The concept of a very long instruction word CPU architecture is straightforward enough; as summarized on https://en.wikipedia.org/wiki/Very_long_instruction_word
one VLIW instruction encodes multiple operations, at least one operation for each execution unit of a device. For example, if a VLIW device has five execution units, then a VLIW instruction for the device has five operation fields, each field specifying what operation should be done on that corresponding execution unit. To accommodate these operation fields, VLIW instructions are usually at least 64 bits wide, and far wider on some architectures.
It's clear how this works if every operation takes one cycle, which ALU operations very well may do.
But I have not been able to find any mention of what happens when some operations take multiple cycles. Take a simple case where there are three execution units, add, multiply and load. Say add and multiply take one cycle each. The first instruction specifies one of each operation...
But load can take anywhere from a couple of cycles to a couple of hundred, depending on whether it hits cache or must go all the way to main memory. So what happens then? The add and multiply will be done, but the load is still in progress. If the CPU proceeds to the second, third etc instruction, it must keep track of an ever-increasing backlog of pending loads, negating the VLIW selling point of not having to spend any hardware resources on bookkeeping. If it waits until all operations in the current instruction are done, the add and multiply units will be sitting idle when they could have been proceeding with useful work (and would have, in an out of order processor).

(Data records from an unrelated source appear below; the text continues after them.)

Relaxed point defects in ZrLuBe2Si2 (P-3m1)

Each is one defect in a periodic cell, named by the atoms that it adds and removes. Nearby atoms may have rearranged, and its site needn't be the most stable one. Unless it was free, the lattice is the bulk crystal's, which may come from another functional.

One Lu vacancy (Be18Lu8Si18Zr9), relaxed in r2SCAN:
53
Lattice="5.6375 -3.2548 -7.5099 0 6.5096 -7.5099 5.6375 3.2548 7.5099" pbc="T T T"
Zr 5.637 3.255 -14.994
Si 5.637 -1.084 -9.345
Be 5.637 1.084 -9.274
Si 3.757 2.169 -9.34
Si 7.518 2.169 -9.34
Be 3.757 4.34 -9.274
Be 7.518 4.34 -9.274
Si 1.88 5.424 -9.345
Si 5.637 5.426 -9.34
Si 9.395 5.424 -9.345
Zr 5.637 3.255 -7.536
Be 5.637 -1.084 -5.746
Si 5.637 1.084 -5.675
Be 3.758 2.17 -5.73
Be 7.517 2.17 -5.73
Si 3.757 4.34 -5.675
Si 7.518 4.34 -5.675
Be 1.88 5.424 -5.746
Be 5.637 5.425 -5.73
Be 9.395 5.424 -5.746
Lu 3.746 0.021 -3.755
Lu 7.529 0.021 -3.755
Lu 1.891 3.234 -3.755
Lu 9.384 3.234 -3.755
Lu 5.637 3.255 -3.756
Lu 3.782 6.51 -3.755
Lu 7.493 6.51 -3.755
Be 1.879 1.085 -1.78
Be 5.637 1.079 -1.768
Be 9.396 1.085 -1.78
Si 3.76 2.171 -1.829
Si 7.515 2.171 -1.829
Be 3.753 4.343 -1.768
Be 7.522 4.343 -1.768
Si 5.637 5.423 -1.829
Be 5.637 7.595 -1.78
Zr 3.761 0.005 0
Zr 7.514 0.005 0
Zr 1.885 3.255 0
Zr 5.637 3.255 0
Zr 9.39 3.255 0
Zr 3.761 6.504 0
Zr 7.514 6.504 0
Si 1.88 1.086 1.83
Si 5.637 1.086 1.829
Si 9.395 1.086 1.83
Be 3.753 2.167 1.768
Be 7.522 2.167 1.768
Si 3.76 4.339 1.829
Si 7.515 4.339 1.829
Be 5.637 5.431 1.768
Si 5.637 7.593 1.83
Lu 5.637 3.255 3.756

One Zr vacancy (Be18Lu9Si18Zr8), relaxed in r2SCAN:
53
Lattice="5.6375 -3.2548 -7.5099 0 6.5096 -7.5099 5.6375 3.2548 7.5099" pbc="T T T"
Lu 5.637 3.255 -11.351
Si 3.768 2.176 -9.377
Si 7.507 2.176 -9.377
Si 5.637 5.413 -9.377
Si 5.637 -1.073 -9.255
Be 5.637 1.087 -9.321
Be 3.76 4.339 -9.321
Be 7.515 4.339 -9.321
Si 1.89 5.419 -9.255
Si 9.385 5.419 -9.255
Zr 3.72 0.066 -7.51
Zr 1.917 3.188 -7.51
Zr 5.637 3.255 -7.508
Be 5.637 -1.09 -5.808
Be 1.875 5.427 -5.808
Be 9.4 5.427 -5.808
Si 5.637 1.081 -5.679
Be 3.754 2.167 -5.731
Be 7.521 2.167 -5.731
Si 3.755 4.342 -5.679
Si 7.52 4.342 -5.679
Be 5.637 5.43 -5.731
Lu 3.744 -0.025 -3.755
Lu 7.531 -0.025 -3.755
Lu 1.85 3.255 -3.755
Lu 5.637 3.255 -3.755
Lu 9.425 3.255 -3.755
Lu 3.744 6.535 -3.755
Lu 7.531 6.535 -3.755
Be 5.637 1.08 -1.779
Si 3.755 2.168 -1.831
Si 7.52 2.168 -1.831
Be 3.754 4.342 -1.779
Be 7.521 4.342 -1.779
Si 5.637 5.428 -1.831
Be 1.875 1.083 -1.702
Be 9.4 1.083 -1.702
Be 5.637 7.599 -1.702
Zr 3.835 0 0
Zr 7.44 0 0
Zr 1.917 3.321 0
Zr 5.637 3.255 -0.002
Zr 3.72 6.443 0
Si 1.89 1.091 1.745
Si 9.385 1.091 1.745
Si 5.637 7.582 1.745
Be 3.76 2.171 1.811
Be 7.515 2.171 1.811
Be 5.637 5.423 1.811
Si 5.637 1.096 1.867
Si 3.768 4.334 1.867
Si 7.507 4.334 1.867
Lu 5.637 3.255 3.841

One Be vacancy (Be17Lu9Si18Zr9), relaxed in r2SCAN:
53
Lattice="5.6375 -3.2548 -7.5099 0 6.5096 -7.5099 5.6375 3.2548 7.5099" pbc="T T T"
Lu 5.637 3.235 -11.269
Si 5.637 -1.085 -9.308
Be 5.637 1.079 -9.275
Si 3.759 2.168 -9.335
Si 7.516 2.168 -9.335
Be 3.762 4.342 -9.286
Be 7.513 4.342 -9.286
Si 1.878 5.426 -9.335
Si 5.637 5.425 -9.33
Si 9.397 5.426 -9.335
Zr 5.637 3.242 -7.492
Zr 3.747 6.516 -7.492
Zr 7.528 6.516 -7.492
Si 5.637 1.021 -5.702
Be 3.772 2.164 -5.731
Be 7.503 2.164 -5.731
Si 3.753 4.337 -5.676
Si 7.522 4.337 -5.676
Be 1.881 5.44 -5.731
Be 5.637 5.425 -5.725
Be 9.394 5.44 -5.731
Lu 3.741 0.01 -3.759
Lu 7.534 0.01 -3.759
Lu 5.637 3.228 -3.772
Lu 1.875 3.253 -3.751
Lu 9.4 3.253 -3.751
Lu 3.735 6.523 -3.772
Lu 7.54 6.523 -3.772
Si 5.637 5.425 -1.856
Be 1.874 1.088 -1.765
Be 5.637 1.081 -1.776
Be 9.401 1.088 -1.765
Si 3.756 2.17 -1.825
Si 7.519 2.17 -1.825
Be 3.763 4.342 -1.789
Be 7.512 4.342 -1.789
Be 5.637 7.589 -1.789
Zr 1.902 3.268 0.011
Zr 5.637 3.259 -0.001
Zr 9.373 3.268 0.011
Zr 3.762 6.508 -0.001
Zr 7.513 6.508 -0.001
Zr 5.637 9.738 0.011
Si 1.824 1.117 1.808
Si 5.637 1.091 1.834
Si 9.451 1.117 1.808
Be 3.746 2.161 1.779
Be 7.529 2.161 1.779
Si 3.762 4.342 1.834
Si 7.513 4.342 1.834
Be 5.637 5.425 1.778
Si 5.637 7.591 1.834
Lu 5.637 3.259 3.759

One Si vacancy (Be18Lu9Si17Zr9), relaxed in r2SCAN:
53
Lattice="5.6375 -3.2548 -7.5099 0 6.5096 -7.5099 5.6375 3.2548 7.5099" pbc="T T T"
Lu 5.637 3.216 -11.275
Si 5.637 -1.085 -9.338
Be 5.637 1.079 -9.289
Si 3.772 2.194 -9.341
Si 7.503 2.194 -9.341
Be 3.815 4.372 -9.266
Be 7.46 4.372 -9.266
Si 1.907 5.425 -9.341
Si 9.368 5.425 -9.341
Zr 5.637 3.209 -7.493
Zr 1.89 3.261 -7.513
Zr 9.385 3.261 -7.513
Be 5.637 5.425 -5.776
Be 5.637 -1.085 -5.719
Si 5.637 1.075 -5.671
Be 3.759 2.169 -5.735
Be 7.516 2.169 -5.735
Si 3.762 4.342 -5.677
Si 7.513 4.342 -5.677
Be 1.879 5.425 -5.735
Be 9.396 5.425 -5.735
Lu 3.724 0.02 -3.766
Lu 7.551 0.02 -3.766
Lu 5.637 3.244 -3.75
Lu 3.749 6.515 -3.75
Lu 7.526 6.515 -3.75
Lu 1.876 3.253 -3.748
Lu 9.399 3.253 -3.748
Be 5.637 1.02 -1.756
Be 1.874 1.088 -1.779
Be 9.401 1.088 -1.779
Si 3.772 2.146 -1.831
Si 7.503 2.146 -1.831
Be 3.753 4.336 -1.789
Be 7.522 4.336 -1.789
Si 5.637 5.425 -1.833
Be 5.637 7.601 -1.789
Zr 3.719 0.023 0.017
Zr 7.556 0.023 0.017
Zr 5.637 3.243 -0.003
Zr 1.883 3.257 0
Zr 9.392 3.257 0
Zr 5.637 9.76 0
Si 1.87 1.09 1.839
Si 5.637 1.081 1.833
Si 9.405 1.09 1.839
Be 3.757 2.17 1.775
Be 7.518 2.17 1.775
Si 3.763 4.342 1.823
Si 7.512 4.342 1.823
Be 5.637 5.425 1.758
Si 5.637 7.589 1.823
Lu 5.637 3.259 3.762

How is this dealt with in actual VLIW CPUs?
For a more concrete example, suppose the operations we want to perform are:
r1 += r2, r10 = [r11]
r1 += r3
r1 += r4
r1 += r5
The subsequent additions won't fit in the first big instruction, and need to be in separate big instructions anyway because they are dependent on previous additions. But they are all independent of the load. Does putting them in subsequent big instructions, cause the CPU to think they depend on the load, thereby causing them to stall until the load is done?